[TASK GOAL] In the text on sample sizes and skewness, which appendix provides the R code?

[EXTRACT]
────────────────────

Unfortunately, there is no closed form expression for finding the necessary sample sizes under different levels of skewness to meet specifications for closeness and confidence, while minimizing the width of the interval around the location parameter ξ. It is notable that when the distribution is skewed, the interval around the location parameter is not symmetrical. Appendix A provides the derivation of the necessary equations for numerically obtaining necessary sample sizes to meet various specifications for closeness f and confidence c, given the skewness of the distribution. Appendix B provides R code.

Using Appendix A and solving numerically, we obtained the necessary sample sizes to meet specifications where f (closeness or precision) was set at 0.1, 0.2, 0.3, 0.4, and 0.5, confidence level was set at 0.95 and 0.90, skewness was set at 0 (normal distribution), 0.5, 1.0, 2.0, and 5.0. Figures 2 and 3 illustrate the findings.

Figure 2.

Figure 2.

The sample size (n) necessary to meet specifications for precision (f = 0.1, 0.2, 0.3, 0.4, or 0.5) and confidence (95%) is presented along the vertical axis as a function of skewness along the horizontal axis. The nodes represent numerically obtained solutions for particular levels of skewness (levels of skew at 0, 0.5, 1.0, 2.0, and 5.0).

Figure 3.

Figure 3.

The sample size (n) necessary to meet specifications for precision (f = 0.1, 0.2, 0.3, 0.4, or 0.5) and confidence (90%) is presented along the vertical axis as a function of skewness along the horizontal axis. The nodes represent numerically obtained solutions for particular levels of skewness (levels of skew at 0, 0.5, 1.0, 2.0, and 5.0).

Figure 2 illustrates the interaction of the desired precision f and skewness λ, when the confidence level is set at 0.95. Figure 2 shows five curves, each of which represents a different level of precision, with the topmost curve indicating the most precision (f = 0.1) and the bottommost curve indicating the least precision (f = 0.5). Unsurprisingly and consistent with Trafimow (2017; Trafimow & MacDonald, 2017), as more precision is specified (going from bottom to top), more participants are required to meet that specification.

────────────────────

[INFORMATION]
Computed values

Si2H6ClF (space group Pc)
functional: r2SCAN+D4
computed band gap: 6.19 eV

PdSi₂S₅ (space group Amm2, #38)
functional: hybrid DFT (HSE06)
computed band gap: 2.37 eV

MgFe₂TiO₆ (space group R3, #146)
functional: r2SCAN+U
computed band gap: 2.53 eV

ScTi₃S₆ (space group Cmc2₁, #36)
functional: DFT (r2SCAN)
computed band gap: 0.08 eV

GaTeI (space group P2₁/c, #14)
functional: DFT (PBE)
computed band gap: 1.85 eV

LaRuRhGa₃ (space group P6̄m2, #187)
functional: DFT (r2SCAN)
computed band gap: 0.00 eV

LuOCl (space group P4/nmm)
functional: hybrid DFT (HSE06)
computed band gap: 6.56 eV

CaThH₆ (space group P4/mmm, #123)
functional: r2SCANh
computed band gap: 0.27 eV

Tl₃HgBr₅ (space group I4/mcm, #140)
functional: hybrid DFT (HSE06)
computed band gap: 2.55 eV

Tl₂Se (space group P31m, #157)
functional: hybrid DFT (HSE06)
computed band gap: 1.22 eV

Sr5Bi2Te2S6 (space group P-3m1)
functional: hybrid DFT (HSE06)
computed band gap: 1.60 eV

Na2YCuSe3 (space group P21/m)
functional: hybrid DFT (HSE06)
computed band gap: 1.76 eV

GeP₂ (space group Pnma, #62), start: r²SCAN
functional: GW (G₀W₀@r2SCAN)
computed band gap: 2.12 eV

BaPt₂O₃ (space group Cmmm, #65)
functional: hybrid DFT (HSE06)
computed band gap: 1.34 eV

KLa3P2S2 (space group R-3m)
functional: hybrid DFT (HSE06)
computed band gap: 1.13 eV

TlInO2Cl2 (space group Pmm2)
functional: r2SCAN+rVV10
computed band gap: 1.71 eV

Cs2Rb4SbP (space group R-3m)
functional: hybrid DFT (HSE06)
computed band gap: 1.55 eV

Cu₂MgS₂ (space group P3̄m1, #164)
functional: DD-r2SCANH with spin-orbit coupling
computed band gap: 2.40 eV

LuWN₃ (space group Pna2₁, #33)
functional: G0W0 with spin-orbit coupling
computed band gap: 2.02 eV

InAlSnCl₆ (space group Pna2₁, #33)
functional: HSEsol
computed band gap: 4.15 eV

MgCO₃ (space group R32, #155)
functional: hybrid DFT (HSE06)
computed band gap: 7.03 eV

NaAlGe₂As₄ (space group I4̄, #82)
functional: hybrid DFT (HSE06)
computed band gap: 0.82 eV

BaRh₄O₈ (space group C2/m, #12)
functional: DFT (r2SCAN)
computed band gap: 0.32 eV

Rh₆Be₂Al₅ (space group R3̄m, #166)
functional: DFT (r2SCAN)
computed band gap: 0.00 eV

Tl₃SbSe₃ (space group R3m, #160)
functional: hybrid DFT (HSE06)
computed band gap: 0.82 eV

LiSrBi (space group P6̄2m, #189)
functional: hybrid DFT (HSE06)
computed band gap: 1.18 eV

Li₂MgBr₄ (space group I4̄2m, #121)
functional: DFT (r2SCAN)
computed band gap: 5.26 eV

Bi₂TeBr (space group R3̄m, #166)
functional: hybrid DFT (HSE06)
computed band gap: 0.00 eV

I₂O₅ (space group Cc, #9)
functional: hybrid DFT (HSE06)
computed band gap: 3.80 eV

BaCuSe2 (space group P4/nmm)
functional: hybrid DFT (HSE06)
computed band gap: 0.00 eV

LiAlSiO₄ (space group I4̄, #82)
functional: hybrid DFT (HSE06)
computed band gap: 7.22 eV

Ti3O4 (space group Fd-3m)
functional: DFT (r2SCAN)
computed band gap: 0.00 eV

Computed values

formula  symmetry  system  functional  remark  result
tetragonal TaPdZn2  P4/mmm, No. 123  (110) face, film 4.1 angstroms in thickness  optB86b-vdW  doubtful: the k-mesh, or the interpolation on it, may be too coarse  density of states within about 0.2 eV of the Fermi level 0.727 states/eV per atom
Sc5Ti3N8  R-3m  In substituting for Sc (site 1 of 3), 10% In  r2SCAN+SOC  -  density of states within about 0.4 eV of the Fermi level 0.261 states/eV per atom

Computed values

orthorhombic SnZnPAs (space group I212121, no. 24) by HSE06@PBE => calculated VBM–CBM gap 0.8 eV
monoclinic zirconium tetrachloride (space group P2/c, no. 13), -4.5% uniaxial deformation along [010], cell otherwise fixed by PBE0@PBE => calculated VBM–CBM gap 5.8 eV
trigonal AlBN2 (space group P3m1, no. 156), -1% (0001) biaxial strain by GW (G₀W₀@PBE) => calculated VBM–CBM gap 5.2 eV
cubic PbSr3F8 (space group Pm-3m, no. 221), in the Ca3PbF8 lattice by PBE0@PBE => calculated VBM–CBM gap 7.3 eV
tetragonal lead titanate (space group P4mm, no. 99), under biaxial strain of +3.6% in the (100) plane, other dimensions fixed by HSE06 hybrid DFT => calculated VBM–CBM gap 2.9 eV
cubic Ca3NP (space group Pm-3m, no. 221) by DFT-LDA => calculated VBM–CBM gap 0.6 eV
orthorhombic CuCo8NbTi2 (space group Pmm2, no. 25), under biaxial strain of +2% in the (001) plane, other dimensions fixed by GGA-PBEsol => calculated VBM–CBM gap 0.0 eV
alpha-tantalum hemicarbide, pressurized to 20 GPa by GGA-PBE => calculated VBM–CBM gap 0.0 eV; vs experiment: Ta2C (P-3m1) at ambient pressure: band gap 0 eV (a metal, no gap)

| formula | symmetry | method | remark | result |
|---|---|---|---|---|
| Ti3P | No. 82 | r²SCAN | - | V/N 15.3 Å³/atom |
| Im-3m Fe(110) on Pnma YScO3(001) | - | r²SCAN+rVV10 with HSE06 band edges | this method failed a lab check: a barrier's change between two metals on one substrate | ΦBn 2.10 eV; ΦBp 4.20 eV |
| face-centered cubic Pd(100) deposited on cubic CaS(100) | - | r²SCAN+rVV10 | - | minimum interfacial distance 2.45 Å; interface dipole potential 1.76 eV |
| orthorhombic CaAg(001) deposited on cubic NaF(100) | - | r²SCAN+rVV10 | - | minimum interfacial distance 2.33 Å; interface dipole potential 2.10 eV |
| cubic SrF2(110)/orthorhombic Sr2Nb2O7(010), fit 2 | - | r²SCAN+rVV10 with HSE06 band edges | - | valence band offset ΔEv (positive if lower in the substrate) -1.87 eV; conduction band offset ΔEc (positive if lower in the substrate) 3.15 eV |
| Na on InAlP2(001) | - | r²SCAN | - | interface energy E_int -0.391 J/m^2 |
| ScInTeO6 | P321 | r²SCAN+rVV10 | - | K0 172 GPa |
| cubic GaSb(110) deposited on tetragonal CdZnTe2(112) [zincblende (110)] | - | r²SCAN+rVV10 | - | separation work 1.00 J/m^2; minimum interfacial distance 2.63 Å; interface dipole potential -0.0367 eV |
| tetragonal MgF2(100) deposited on trigonal BeF2(10-10) | - | r²SCAN+rVV10 | - | minimum interfacial distance 1.58 Å |
| film of HfSi on GaP(110) | - | r²SCAN | - | interface energy E_int 0.290 J/m^2 |
| Os(0001) coating on Ta2C(01−11) | - | r²SCAN+rVV10 | - | ideal work of separation (W_sep) 4.78 J/m^2; work of adhesion (limited to the metal's work of cohesion) 4.78 J/m^2; wetting angle θ 71.9 degrees; interfacial separation 2.22 Å |
| monolayer GaTe on a TiS2 electrode | - | r²SCAN+rVV10 | - | unrelaxed separation energy per unit area 0.248 J/m^2; interfacial spacing 3.46 Å; WF of the contact 5.93 eV; vacuum-level shift ΔE_vac upon sheet adsorption -0.669 eV |
| face-centered cubic Rh(111)/trigonal SiO2(10-10) contact | - | r²SCAN+rVV10 with HSE06 band edges | this method failed a lab check: a barrier's change between two metals on one substrate | ΦBn 3.98 eV; ΦBp 3.88 eV |
| GaSb0.5As0.5/Ga0.5In0.5As heterostructure grown on InP(001) | - | HSE06 with spin–orbit coupling | - | conduction band offset ΔEc (positive if lower in the first layer) -0.448 eV; valence band offset ΔEv (positive if lower in the second layer) 0.359 eV; computed energy gap of the first layer 0.741 eV; computed energy gap of the second layer 0.652 eV |
| P42/mnm SnO2(100) on Fm-3m BaTe(100) | - | r²SCAN+rVV10 | - | separation work 0.973 J/m^2; minimum interfacial distance 2.47 Å; interface dipole potential 2.41 eV |
| amorphous Al0.7Y0.3O0.91N0.39 on 4H-SiC | - | r²SCAN with hybrid band edges | a learned potential made the glass; this method failed a lab check: barrier for electrons | conduction band offset ΔEc (positive if lower in the semiconductor) 0.515 eV |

Nb-Co-Ir-Al compound NbCoIrAl in F-43m by DFT-r2SCAN → wavelength (dip in reflectance) 560 nm, reflectance (dip in reflectance) 48 %
Ca2ZnSb in Amm2 by r2SCAN+rVV10 → wavelength (dip in reflectance) 430 nm, reflectance (dip in reflectance) 33 %
Sc8CP3Se4 in R-3m by DFT-r2SCAN → wavelength (dip in reflectance) 390 nm, reflectance (dip in reflectance) 30 %
Ba-Sr-Al-Sn compound Ba4SrAl5Sn in P-6m2 by DFT-r2SCAN → wavelength (dip in reflectance) 460 nm, reflectance (dip in reflectance) 47 %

Calculations on Ca3ZnO4 [Imm2] with GGA-PBE yield a me* of 0.36 m₀. With PET-OMat-S+D3(BJ) (machine-learned potential), we obtain for tetragonal Cu2GaAlTe4 [I-4, no. 82] a volume of 26.9 Å³ per atom. Calculations on hexagonal Cs2Se [P6_3/mmc, no. 194] (under 1 GPa) with PET-OMAD-S (machine-learned potential) yield a volume of 37.0 Å³ per atom. Calculations on tetragonal WNi [P4/mmm, no. 123] (ε_biax = -1.2% in the (001) plane) with GGA-PBEsol yield a volume of 12.9 Å³ per atom. Calculations on rhodochrosite (MnCO3) (ε_biax = -0.5% in the (10-10) plane) with MACE-MPA-0 (machine-learned potential) yield a volume of 10.9 Å³ per atom. When unstrained MnCO3 (R-3c) is measured, the volume is 10.29 Å³/atom (295 K, diffraction). Calculations on trigonal In2PbGeO4 [P-3m1, no. 164] (under 4 GPa) with LDA yield a density of states N(E) averaged over approximately EF ± 0.2 eV of 0.383 states/eV per atom. With r²SCAN, we obtain for trigonal ordered AlP0.5As0.5 [P3m1, no. 156] (ε_biax = -0.75% in the (0001) plane) a (0001) out-of-plane strain of 0.376 %. With GGA-PBE, we obtain for FePd2Pt [Pmmm] a density of states N(E) averaged over approximately EF ± 0.2 eV of 0.920 states/eV per atom, a mean Fermi speed of 3.316 10⁵ m/s, a spin polarization P close to the Fermi level of -31.33 % and a maximum site-projected spin moment of 3.073 μ_B.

────────────────────

[ANSWER TO THIS EXERCISE] Appendix B provides the R code.